Hi,
The language is a bit tricky on this one. I will try and give you my interpretation using examples.
First of all, the premises of the argument:
Strong association between households level of education and its library
More years of college and graduate education = More books
Higher the education level = Greater the percentage of books that are not fiction
The keyword in the last premise is "percentage". In my opinion, greater percentage here does not mean that 55% book are non fiction and 45% are fiction. It is actually a comparison between households. It means, for example: If household A has 40 years worth of higher education and household B has 35 years worth of higher education then household A will have more books. Also, household A is expected to have greater percentage of non fiction books
compared to household B. Elaborating further, it means that in household A, if the percentage of non fiction books are 31% then household B is expected to have less than 31% non fiction books, say 29%.
Based on this logic, lets evaluate the answer choices:
Choice A talks about preference of reading. We cannot conclude their preference of reading based on the argument. They may higher percentage of non-fictional books but they may prefer reading fictional books.
Choice B: This choice talks about "numbers". Lets try and break this conclusion: Households with higher education may own a much greater "number" of books but percentage wise, they may own more non-fiction. e.g. - Household A owns a 1000 books out of which only 50 are fiction. Household B with less educational years owns only a 100 books out of which 40 are fiction. So the higher education household has more "number" of fictional books. The premise is still true but the conclusion falls.
Choice C: Again, the argument talks about a greater percentage
in comparison to other households. Not greater percentage within its own inventory. There is no premise to support this.
Choice D: Once again, lets try and break this conclusion: e.g. - Household A has 40 years education and 50 fictional books out of 1000. Household B has 50 years education and 60 fictional books out of 2000. So household B has more fictional books but at the same time, a higher percentage of non-fictional books. Once again, we have managed to hold the premise but not the conclusion.

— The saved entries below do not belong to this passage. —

Computed values

* BiNaZn in F-43m: vdW-DF-cx mass density 6.53 g cm⁻³, decomposition energy ΔE_d (compound minus competing phases) 52 meV/atom, density of states at the Fermi level 0.06 per eV per atom
* Ba3O5Zn2 in P-1: DFT (r2SCAN) mass density 5.86 g cm⁻³, decomposition energy ΔE_d (compound minus competing phases) 27 meV/atom, atomisation energy per atom 4.68 eV per atom
* B2CoCuO5 in P21/c: r²SCAN+U mass density 4.15 g cm⁻³, decomposition energy ΔE_d (compound minus competing phases) 67 meV/atom
* FeScAlCrTe6 in P21/m: r²SCAN+rVV10 mass density 5.20 g cm⁻³, decomposition energy ΔE_d (compound minus competing phases) 41 meV/atom, atomisation energy per atom 3.76 eV per atom
* Al2Mg2O5 in Amm2: DFT (r2SCAN) mass density 3.59 g cm⁻³, decomposition energy ΔE_d (compound minus competing phases) 34 meV/atom, atomisation energy per atom 5.91 eV per atom
* AuGaO5Si in C2/m: r²SCAN+rVV10 mass density 6.95 g cm⁻³, decomposition energy ΔE_d (compound minus competing phases) 56 meV/atom, atomisation energy per atom 5.05 eV per atom
* wurtzite CdO in P63mc: DFT (r2SCAN) mass density 6.56 g cm⁻³, atomisation energy per atom 3.13 eV per atom; vs observed: CdO (Fm-3m): density 8.15 g/cm³ (293 K, crystalline); CdO (rocksalt, Fm-3m): cohesive energy 3.2 eV per atom
* AlN5Ti3 in C2/m: DFT (r2SCAN) mass density 4.29 g cm⁻³, decomposition energy ΔE_d (compound minus competing phases) 115 meV/atom, atomisation energy per atom 6.20 eV per atom, density of states at the Fermi level 0.10 per eV per atom
* CrB5 in P-6m2: DFT (r2SCAN) mass density 3.86 g cm⁻³, decomposition energy ΔE_d (compound minus competing phases) 84 meV/atom, atomisation energy per atom 5.88 eV per atom, density of states at the Fermi level 0.08 per eV per atom
* MgOSSr in Cmcm: DFT (r2SCAN) mass density 3.61 g cm⁻³, atomisation energy per atom 4.77 eV per atom
* Fe2O6W in Cc: r²SCAN+U mass density 6.08 g cm⁻³, decomposition energy ΔE_d (compound minus competing phases) 52 meV/atom
* SiTi in P213: DFT (r2SCAN) mass density 4.14 g cm⁻³, decomposition energy ΔE_d (compound minus competing phases) 323 meV/atom, atomisation energy per atom 5.15 eV per atom, density of states at the Fermi level 0.90 per eV per atom; vs observed: SiTi (Pnma): density 4.21 g/cm³ (X-ray)
* MoNb2O6 in Pbcn: DFT (r2SCAN) mass density 6.10 g cm⁻³, decomposition energy ΔE_d (compound minus competing phases) 26 meV/atom, atomisation energy per atom 6.52 eV per atom, density of states at the Fermi level 0.17 per eV per atom
* FeGa2Te5 in R-3m: r²SCAN+rVV10 mass density 6.60 g cm⁻³, decomposition energy ΔE_d (compound minus competing phases) 136 meV/atom, atomisation energy per atom 3.08 eV per atom, density of states at the Fermi level 0.36 per eV per atom
* Co4In2Pd2Sc3Sn in Immm: DFT (r2SCAN) mass density 8.00 g cm⁻³, decomposition energy ΔE_d (compound minus competing phases) 49 meV/atom, atomisation energy per atom 4.42 eV per atom, density of states at the Fermi level 0.36 per eV per atom
* AgKO2Tm in P2/m: DFT (r2SCAN) mass density 7.23 g cm⁻³, decomposition energy ΔE_d (compound minus competing phases) 48 meV/atom, density of states at the Fermi level 0.05 per eV per atom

Choice E: We know that more years of higher education means more books. We also know that they own greater percentage of non fictional books. e.g.- Household A - 40 years - 1000 books - 75% non fiction. Household B - 50 years - 1001 books - >75% non fiction. Even if household B has 1 extra book, we know from the premise that it must have a higher percentage of non fiction books. And higher percentage means more books in this case. So this is the only choice that holds true.